The emergence and the development of the Chilean salmon industry demonstrate the role of technology transfer, and scientific and technological innovation in generation of industries based on natural resource endowment. In this case, the long coastline, abundant freshwater sources and islands, and good climatic conditions are part of Chile´s natural endowments, which, with the appropriate technologies, have played a vital role in the development of the salmon industry.
The Chilean salmon industry exports have increased from about $291 million in 1993 to about $1.4 billion in 2004. Chile´s share in the global production of farmed salmon and trout is estimated to have increased from about 10% in 1990 to about 35% in 2004. More importantly, the poverty index of Chile´s salmon farming region declined from 40% to 13% between 1990 and 2000, while the index of extreme poverty decreased from 24% to 7% over the same period.

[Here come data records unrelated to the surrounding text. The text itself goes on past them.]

{"compound": "TiWRu2N2", "space_group": "P4mm", "method": "LDA", "volume per atom [Å^3/atom]": 11.5}
{"compound": "rock-salt HfN", "space_group": "Fm-3m", "method": "RPBE", "volume per atom [Å^3/atom]": 11.9, "observed": "volume = 11.53 Å³/atom (diffraction)"}
{"compound": "Ga3B2P3Sb2", "space_group": "R3m", "system": "under 4 GPa", "method": "PET-OMAD-S (machine-learned potential)", "volume per atom [Å^3/atom]": 18.3}
{"compound": "Mg3STe2", "space_group": "P-3m1", "method": "PBEsol", "volume per atom [Å^3/atom]": 22.8}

antiperovskite Sc3AlC (space group Pm-3m), r2SCAN structure by LAK -> ρ₀λ figure of merit in the constant-mean-free-path approximation 149 ×10⁻¹⁶ Ω m²
δ-NbNi$_3$, geometry optimized at the r²SCAN level, axis convention a < c < b by LAK -> resistivity–mean free path product for transport along a, constant-λ approximation 11.9 ×10⁻¹⁶ Ω m², ρ₀λ product along b (constant mean free path approximation) 10.6 ×10⁻¹⁶ Ω m², resistivity–mean free path product for transport along c, constant-λ approximation 24.4 ×10⁻¹⁶ Ω m², resistivity scaling figure of merit ρλ (constant-λ approximation, from orientation-averaged σ) 13.7 ×10⁻¹⁶ Ω m²
filled skutterudite LaOs$_4$P$_{12}$ (space group Im$\bar{3}$, No. 204), at the r2SCAN equilibrium geometry by HSE06 -> ρ₀λ figure of merit in the constant-mean-free-path approximation 44.9 ×10⁻¹⁶ Ω m²
HfGa$_2$ intermetallic (space group I4$_1$/amd, No. 141), at the r2SCAN equilibrium geometry by PBEsol -> resistivity–mean free path product for transport along a, constant-λ approximation 15.4 ×10⁻¹⁶ Ω m², resistivity–mean free path product for transport along c, constant-λ approximation 25.7 ×10⁻¹⁶ Ω m², resistivity scaling figure of merit ρλ (constant-λ approximation, from orientation-averaged σ) 17.8 ×10⁻¹⁶ Ω m²
yttrium copper silicide YCuSi (space group P6$_3$/mmc, No. 194), at the r2SCAN equilibrium geometry by HSE06 -> resistivity–mean free path product for transport along a, constant-λ approximation 26.1 ×10⁻¹⁶ Ω m², resistivity–mean free path product for transport along c, constant-λ approximation 62.0 ×10⁻¹⁶ Ω m², resistivity scaling figure of merit ρλ (constant-λ approximation, from orientation-averaged σ) 32.4 ×10⁻¹⁶ Ω m²
lutetium ruthenium boride LuRu$_3$B$_2$ (space group P6/mmm, No. 191) by TASK (remark: not checked against measurements; the lattice has imaginary phonons at 295 K in one or more functionals) -> resistivity–mean free path product for transport along a, constant-λ approximation 13.3 ×10⁻¹⁶ Ω m², resistivity–mean free path product for transport along c, constant-λ approximation 8.18 ×10⁻¹⁶ Ω m², orientation-averaged ρ₀λ figure of merit in the constant-mean-free-path approximation 11.0 ×10⁻¹⁶ Ω m²
rhenium nitride Re$_2$N (space group P6$_3$/mmc, No. 194), at the r2SCAN equilibrium geometry by HSE06 -> resistivity–mean free path product for transport along a, constant-λ approximation 10.2 ×10⁻¹⁶ Ω m², resistivity–mean free path product for transport along c, constant-λ approximation 14.1 ×10⁻¹⁶ Ω m², resistivity scaling figure of merit ρλ (constant-λ approximation, from orientation-averaged σ) 11.3 ×10⁻¹⁶ Ω m²
Li$_2$PdAl intermetallic (space group F$\bar{4}$3m, No. 216) by HSE06 (remark: not checked against measurements) -> ρ₀λ figure of merit in the constant-mean-free-path approximation 8.18 ×10⁻¹⁶ Ω m²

These gains are a result of concerted efforts by national and international partners to transfer, adapt, develop and diffuse the technologies needed to farm salmon. The existence of national institutions that help firms acquire and use technology, support emerging firms and encourage the use of technical standards enabled the industry to grow rapidly in Chile. One such institution is Fundación Chile - a non-profit organization - which established three firms that demonstrated the commercial viability of large-scale farming, breeding and production of salmon in Chile.